Airbnb has defeated a lawsuit by Apartment Investment & Management Co that was seeking monetary damages and court orders to stop the short-term home-sharing website from enabling tenants to effectively break their lease agreements through unauthorized sublets. Denver-based Aimco also claimed that tenants at its expensive apartment complexes in Los Angeles, have been complaining about noisy Airbnb tourists staying in illegal Airbnbs. The property management company said it had to hire more security staff to monitor its properties and to track down and evict illegal Airbnb guests.
But, a federal judge ruled in favor of Airbnb in the lawsuit.
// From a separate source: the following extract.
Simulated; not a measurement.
{"formula": "ScAl7N8", "space_group": "Cm", "property": "a dopant's or impurity's charge states, levels and formation energy", "of": {"defect": "W on Al's site", "site": ["Al", "2a", 0.5068, 0, 0.0055]}, "series": ["Guests on Al's site in ScAl7N8 (Cm)", "W on Al's site in different crystals"], "results": {"r²SCAN": {"method": {"name": "r²SCAN supercell at one k-point, searched from several starting structures in PBEsol, corrected for its size, and set against HSE06's band edges, with the energies of the states that are stable or nearly so from a larger supercell of 128 atoms", "program": "VASP 6.6.1 for the supercells and the alignment of the band edges, and our DFT code for the host's permittivities, gap in HSE06 and competing phases, with our own scripts for the search, the relaxations and the size correction", "known_error": "As it's run here, against 33 measured levels of 4d and 5d metals on a site (21 in Si or Ge), this method was 0.18 eV off on average, or 14% of the gap (35% at worst), and mostly too high, where guessing mid-gap is 26% off. Any that it didn't find in the gap (5) count as at its edge. That passed our mark. The tests of the method as it's run here weren't blind: the calculation, and our rules for which values count, were refined after results on those cases had been seen, though nothing was fitted to them. Formation energies were checked only for 8 interstitial 3d metals in Si, and were 0.43 eV (16%) from measured ones on average, and mostly too low.", "formation_energies": "They are VASP's, all lowered by 0.17 eV, which is our DFT code's difference from it on single points at a charge of +1, each with its own elements. That is because VASP's PAW files here are lighter. At a charge of +3 the shifted energy still lies about 0.15 eV above our DFT code's."}, "values": {"host_band_gap_in_HSE06_eV": 5.35, "stable_charges": [3, 2, 1, 0, -1, -2], "transition_levels": [{"charges": "+3/+2", "above_valence_band_eV": 1.78, "below_conduction_band_eV": 3.57}, {"charges": "+2/+1", "above_valence_band_eV": 2.58, "below_conduction_band_eV": 2.77}, 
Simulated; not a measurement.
{"material": "amorphous Sc₀.₆Zr₀.₄O₁.₂₄N₀.₃₁ on GaN", "family": "amorphous insulators on GaN and silicon carbide", "design": {"channel": "GaN", "host": "Sc", "guest": "Zr", "share": 0.4, "nitrogen": 0.2}, "what": "one cell of amorphous Sc₀.₆Zr₀.₄O₁.₂₄N₀.₃₁", "formula": "Sc25Zr17N13O52", "method": "Quenched from the melt with the learned potential PET-MAD, which also gave the vibrations, and relaxed with its cell in r²SCAN (our DFT code). The gap with vibrations is from one snapshot, so its difference from the gap at rest is noisy. A gap is at Γ. It passes over one filled level for every 20 anions, and up to as many empty ones that are spread over fewer than ten atoms. The optical permittivity is from r²SCAN in VASP.", "check_against_measurements": {"summary": "Barriers for holes were compared with 18 photoemission values from three groups, mostly of simple oxides on GaN. A change of insulator within one group's values was 0.63 eV off, against 1.03 eV for predicting no change, but among the metal oxides alone it was hardly better than predicting no change. Barriers for electrons failed the same check (1.6 eV off, no better than no change), and oxynitrides, the interface's own dipole and the other properties are unchecked.", "properties": {"barrier for holes": {"bar": "missed, with an error in a change of 0.63 eV, where 0.5 was allowed and predicting no change gives 1.03", "least_change_taken_as_resolved": "0.65 eV"}}, "failed": {"barrier for electrons": "an error in a change of 1.63 eV, against a bar of 0.50 and 1.60 for predicting no change"}}, "known_limit": "Against 12 measured cases on GaN and SiC, ten of this method's conduction edges were within about 0.8 eV, as often high as low. MgO's was about 3 eV too low, and that of an oxide of Al and Ti 1.5 eV too high. So a change in the barrier for electrons between insulators was no better than predicting none.", "caveats": ["By our own rule, a cell is partly crystallised if its cations' strongest Bragg peak is over half a perfect crystal's. Glassy ones have 0.15 to 0.4 of it, and some lie between.", "The hybrid's gaps of these glasses can miss those of real films by about 2 eV either way. Silica's is 9.9 eV against a measured 8.9 (Afanas'ev and Stesmans, 2000), and MgO's barriers on GaN are 2.3 eV for holes and 0.1 for electrons, against a measured 1.2 and 2.8 (Supardan and colleagues, 2019)."], "quench_ps": 13.8, "partly_crystallised": false, "density_g_cm3": 4.229, "optical_permittivity_zz": 4.621, "gap_ev": {"r2scan": 3.24, "hse06": 4.151, "dielectric_dependent_pbe0": 4.621, "dielectric_dependent_pbe0_with_vibrations": 4.443}, "cations": {"Sc": {"anions_around": 5.68, "median_bond_angstrom": 2.136}, "Zr": {"anions_around": 6.176, "median_bond_angstrom": 2.145}}, "largest_force_left_ev_angstrom": 0.045, "structure_from_learned_potential": {"lattice_angstrom": [[11.307, 0.0, 0.0], [0.0, 11.307, 0.0], [0.0, 0.0, 11.307]], "sites_fractional": [["O", 0.482, 0.2947, 0.8017], ["Zr", 0.9426, 0.2886, 0.5975], ["O", 0.286, 0.3275, 0.1069], ["O", 0.9067, 0.2878, 0.4067], ["N", 0.6729, 0.3014, 0.2949], ["O", 0.043, 0.739, 0.5433], ["Sc", 0.2141, 0.531, 0.838], ["Sc", 0.1882, 0.0586, 0.0226], ["Sc", 0.4083, 0.548, 0.5475], ["Sc", 0.1135, 0.3633, 0.076], ["Sc", 0.3141, 0.801, 0.9229], ["Sc", 0.037, 0.1657, 0.3406], ["Sc", 0.457, 0.5013, 0.0822], ["N", 0.4007, 0.9118, 0.2744], ["O", 0.1043, 0.5114, 0.1697], ["O", 0.5804, 0.8148, 0.6839], ["Sc", 0.9331, 0.1103, 0.1171], ["O", 0.3971, 0.3364, 0.5491], ["O", 0.0788, 0.176, 0.5136], ["Zr", 0.7096, 0.1501, 0.688], ["O", 0.5685, 0.6121, 0.1919], ["O", 0.5604, 0.5766, 0.9421], ["Zr", 0.4956, 0.4789, 0.8047], ["Sc", 0.2147, 0.9399, 0.2672], ["O", 0.8307, 0.1136, 0.5598], ["O", 0.2355, 0.5133, 0.5053], ["N", 0.6307, 0.0489, 0.3165], ["O", 0.2398, 0.8924, 0.0577], ["N", 0.7766, 0.0217, 0.8041], ["Zr", 0.9658, 0.4264, 0.2971], ["Zr", 0.6398, 0.7465, 0.523], ["Sc", 0.7468, 0.5011, 0.6078], ["O", 0.5501, 0.079, 0.7371], ["Zr", 0.4331, 0.1873, 0.6487], ["O", 0.7516, 0.1682, 0.082], ["N", 0.1179, 0.0975, 0.1842], ["N", 0.9748, 0.2044, 0.7547], ["O", 0.4564, 0.9016, 0.9005], ["Sc", 0.1381, 0.2631, 0.7878], ["O", 0.2609, 0.8496, 0.7579], ["Zr", 0.0446, 0.7505, 0.3585], ["N", 0.9551, 0.296, 0.1602], ["Zr", 0.7516, 0.1656, 0.3938], ["Sc", 0.0922, 0.7926, 0.7103], ["O", 0.103, 0.6185, 0.7345], ["O", 0.7651, 0.3212, 0.6697], ["Zr", 0.5219, 0.3358, 0.4024], ["O", 0.7558, 0.6608, 0.6772], ["Sc", 0.4488, 0.9211, 0.7214], ["O", 0.5928, 0.1987, 0.5294], ["O", 0.6169, 0.9155, 0.1063], ["Sc", 0.1964, 0.0379, 0.5492], ["O", 0.3594, 0.5589, 0.7271], ["O", 0.4214, 0.4824, 0.3686], ["Zr", 0.7487, 0.9197, 0.251], ["N", 0.8773, 0.0552, 0.316], ["O", 0.2597, 0.0806, 0.3812], ["O", 0.019, 0.7601, 0.1509], ["O", 0.8739, 0.8123, 0.3552], ["N", 0.4436, 0.211, 0.3135], ["O", 0.7657, 0.7419, 0.1417], ["Sc", 0.0673, 0.557, 0.5734], ["O", 0.8419, 0.9545, 0.0842], ["O", 0.7745, 0.8735, 0.5697], ["O", 0.5359, 0.3409, 0.0835], ["O", 0.1172, 0.3968, 0.9042], ["O", 0.5646, 0.4949, 0.6339], ["Sc", 0.6915, 0.0234, 0.9781], ["Sc", 0.8935, 0.7997, 0.0276], ["Sc", 0.5781, 0.1805, 0.18], ["Zr", 0.4531, 0.0393, 0.3933], ["N", 0.392, 0.0189, 0.5691], ["O", 0.3494, 0.1073, 0.104], ["Sc", 0.7705, 0.3436, 0.1422], ["Zr", 0.4039, 0.2478, 0.9764], ["O", 0.0208, 0.0576, 0.9605], ["Sc", 0.1734, 0.6797, 0.1223], ["O", 0.0881, 0.9298, 0.4053], ["Sc", 0.4437, 0.9513, 0.0837], ["O", 0.3288, 0.5779, 0.1801], ["O", 0.7036, 0.5892, 0.4546], ["O", 0.0441, 0.9652, 0.6451], ["Sc", 0.9178, 0.9473, 0.4892], ["Zr", 0.7664, 0.822, 0.7535], ["O", 0.2132, 0.659, 0.9527], ["Sc", 0.2165, 0.3171, 0.5208], ["O", 0.9137, 0.4684, 0.56], ["N", 0.2242, 0.7398, 0.2963], ["O", 0.0529, 0.5683, 0.3817], ["O", 0.4324, 0.7616, 0.0841], ["O", 0.1059, 0.3782, 0.6449], ["O", 0.4639, 0.7023, 0.4725], ["O", 0.5383, 0.1145, 0.0042], ["Zr", 0.9579, 0.0347, 0.7967], ["O", 0.6387, 0.7962, 0.348], ["O", 0.3671, 0.4411, 0.9304], ["O", 0.9459, 0.8287, 0.8248], ["Sc", 0.6061, 0.7343, 0.0393], ["Zr", 0.7226, 0.6295, 0.2762], ["Sc", 0.2752, 0.2087, 0.2405], ["N", 0.8251, 0.4987, 0.2192], ["N", 0.1644, 0.3346, 0.3377], ["O", 0.7263, 0.7995, 0.9227], ["Zr", 0.2323, 0.505, 0.3196], ["O", 0.2552, 0.1767, 0.8988], ["O", 0.2512, 0.1874, 0.6563], ["Zr", 0.416, 0.7312, 0.2783]]}, "structure_after_r2scan": {"lattice_angstrom": [[11.233, -0.056, 0.011], [-0.056, 11.506, -0.081], [0.011, -0.081, 11.209]], "sites_fractional": [["O", 0.4865, 0.293, 0.8043], ["Zr", 0.9385, 0.2939, 0.598], ["O", 0.3023, 0.3407, 0.1248], ["O", 0.9059, 0.2909, 0.4083], ["N", 0.6754, 0.2955, 0.2948], ["O", 0.0511, 0.7354, 0.5422], ["Sc", 0.2107, 0.5314, 0.8392], ["Sc", 0.1898, 0.0646, 0.0216], ["Sc", 0.41, 0.5444, 0.5459], ["Sc", 0.1207, 0.3494, 0.0766], ["Sc", 0.3125, 0.8035, 0.9282], ["Sc", 0.0383, 0.1747, 0.3407], ["Sc", 0.4531, 0.4949, 0.0883], ["N", 0.3995, 0.9161, 0.2747], ["O", 0.1061, 0.498, 0.169], ["O", 0.5791, 0.8191, 0.6776], ["Sc", 0.9319, 0.11, 0.1169], ["O", 0.3962, 0.3322, 0.5532], ["O", 0.0765, 0.1771, 0.5158], ["Zr", 0.7103, 0.1536, 0.6927], ["O", 0.5641, 0.6129, 0.189], ["O", 0.5559, 0.5764, 0.9428], ["Zr", 0.4937, 0.4769, 0.8058], ["Sc", 0.2141, 0.9413, 0.2644], ["O", 0.8272, 0.1133, 0.5604], ["O", 0.2365, 0.5076, 0.5043], ["N", 0.6324, 0.0459, 0.317], ["O", 0.2457, 0.9052, 0.0586], ["N", 0.7758, 0.0195, 0.8014], ["Zr", 0.9615, 0.4278, 0.2923], ["Zr", 0.6403, 0.7466, 0.519], ["Sc", 0.7465, 0.506, 0.6044], ["O", 0.55, 0.0788, 0.7378], ["Zr", 0.4326, 0.1868, 0.6532], ["O", 0.7531, 0.1641, 0.0806], ["N", 0.1201, 0.1086, 0.1816], ["N", 0.9668, 0.2045, 0.7558], ["O", 0.458, 0.9019, 0.9015], ["Sc", 0.1307, 0.2671, 0.793], ["O", 0.2598, 0.8514, 0.7621], ["Zr", 0.047, 0.7502, 0.3596], ["N", 0.954, 0.2947, 0.1601], ["Zr", 0.7538, 0.1629, 0.3935], ["Sc", 0.0928, 0.7928, 0.7105], ["O", 0.1029, 0.6211, 0.7355], ["O", 0.7642, 0.3252, 0.6661], ["Zr", 0.5261, 0.3304, 0.4071], ["O", 0.7521, 0.664, 0.6733], ["Sc", 0.4467, 0.9219, 0.7221], ["O", 0.5921, 0.1973, 0.5336], ["O", 0.6165, 0.9156, 0.1056], ["Sc", 0.1944, 0.04, 0.5497], ["O", 0.3573, 0.5531, 0.7268], ["O", 0.4233, 0.4694, 0.3677], ["Zr", 0.75, 0.9175, 0.2484], ["N", 0.881, 0.0565, 0.3148], ["O", 0.2598, 0.0827, 0.3826], ["O", 0.0155, 0.7504, 0.1417], ["O", 0.878, 0.8162, 0.3508], ["N", 0.4489, 0.2054, 0.3172], ["O", 0.7633, 0.7411, 0.1375], ["Sc", 0.0702, 0.5574, 0.5717], ["O", 0.8443, 0.9521, 0.0829], ["O", 0.7787, 0.8707, 0.5653], ["O", 0.5468, 0.3402, 0.0817], ["O", 0.1115, 0.402, 0.91], ["O", 0.5644, 0.4927, 0.6323], ["Sc", 0.6914, 0.0197, 0.9769], ["Sc", 0.8921, 0.799, 0.0217], ["Sc", 0.579, 0.1748, 0.1816], ["Zr", 0.4534, 0.0393, 0.3968], ["N", 0.387, 0.0199, 0.5729], ["O", 0.3554, 0.1152, 0.1036], ["Sc", 0.7641, 0.3404, 0.137], ["Zr", 0.4117, 0.2507, 0.9802], ["O", 0.0224, 0.0589, 0.9579], ["Sc", 0.1665, 0.6638, 0.1237], ["O", 0.0895, 0.929, 0.4061], ["Sc", 0.4432, 0.9546, 0.0837], ["O", 0.328, 0.5817, 0.185], ["O", 0.7033, 0.5904, 0.45], ["O", 0.0449, 0.964, 0.6442], ["Sc", 0.9191, 0.9519, 0.484], ["Zr", 0.7646, 0.8247, 0.7497], ["O", 0.2185, 0.6586, 0.9553], ["Sc", 0.2155, 0.3143, 0.5266], ["O", 0.9147, 0.4715, 0.5593], ["N", 0.2207, 0.751, 0.288], ["O", 0.0567, 0.5677, 0.3763], ["O", 0.4302, 0.7668, 0.0847], ["O", 0.1036, 0.3796, 0.6507], ["O", 0.4614, 0.6964, 0.4663], ["O", 0.5418, 0.1141, 0.0007], ["Zr", 0.9575, 0.0356, 0.7942], ["O", 0.639, 0.7958, 0.3447], ["O", 0.3663, 0.4369, 0.9315], ["O", 0.9442, 0.8302, 0.8236], ["Sc", 0.6023, 0.7337, 0.0364], ["Zr", 0.7208, 0.6292, 0.2701], ["Sc", 0.2811, 0.208, 0.2443], ["N", 0.82, 0.496, 0.2147], ["N", 0.1651, 0.3282, 0.3417], ["O", 0.7225, 0.8004, 0.9195], ["Zr", 0.2365, 0.4907, 0.3184], ["O", 0.2458, 0.1985, 0.9159], ["O", 0.2489, 0.1884, 0.6652], ["Zr", 0.4118, 0.7365, 0.2761]]}, "run_times": ["r²SCAN and HSE06 on the channel's crystal in our DFT code (4 atoms): 11 s on 16 vCPUs (Intel Xeon).", "melt, quench and vibrations of the glass with PET-MAD, 6 runs (107 atoms): 2,643 to 2,856 s each on 4 vCPUs (AMD EPYC).", "r²SCAN relaxation of the glass in our DFT code, 6 runs (107 atoms): 158 to 293 s each on 16 vCPUs (Intel Xeon).", "levels of the glass in our DFT code, once with HSE06 and twice with dielectric-dependent PBE0, 6 runs (107 atoms): 425 to 522 s each on 16 vCPUs (Intel Xeon).", "melt and quench of the insulator on the channel with PET-MAD, 10 runs (291 atoms): 739 to 2,515 s each on 16 vCPUs (AMD EPYC, Intel Xeon).", "r²SCAN relaxation of the stack in our DFT code, 10 runs (381 atoms): 373 to 883 s each on 16 vCPUs (Intel Xeon)."]}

U.S. District Judge Dolly Gee based her decision on the Communications Decency Act (CDA), a 1996 law that insulates online service providers from liability for the content users post. “Here, what allegedly makes the listings ‘unlawful’, ‘illegal’, or ‘offending’ is that they advertise rentals that violate Aimco’s lease agreements. Airbnb hosts, not Airbnb, are responsible for providing the actual listing information”, Gee explained in her decision on December 29. In a response, Aimco said, “We disagree with the court’s reasoning and application of the Communication Decency Act and we are considering all of our legal options in California.” It is also engaged in litigation in Florida where Airbnb’s motion to dismiss was denied several weeks ago.
Airbnb can now continue to support tenant hosts who use its platform to help pay the bills. By the partnerships it has established with landlords, the company wants to make home sharing a win-win situation for everyone.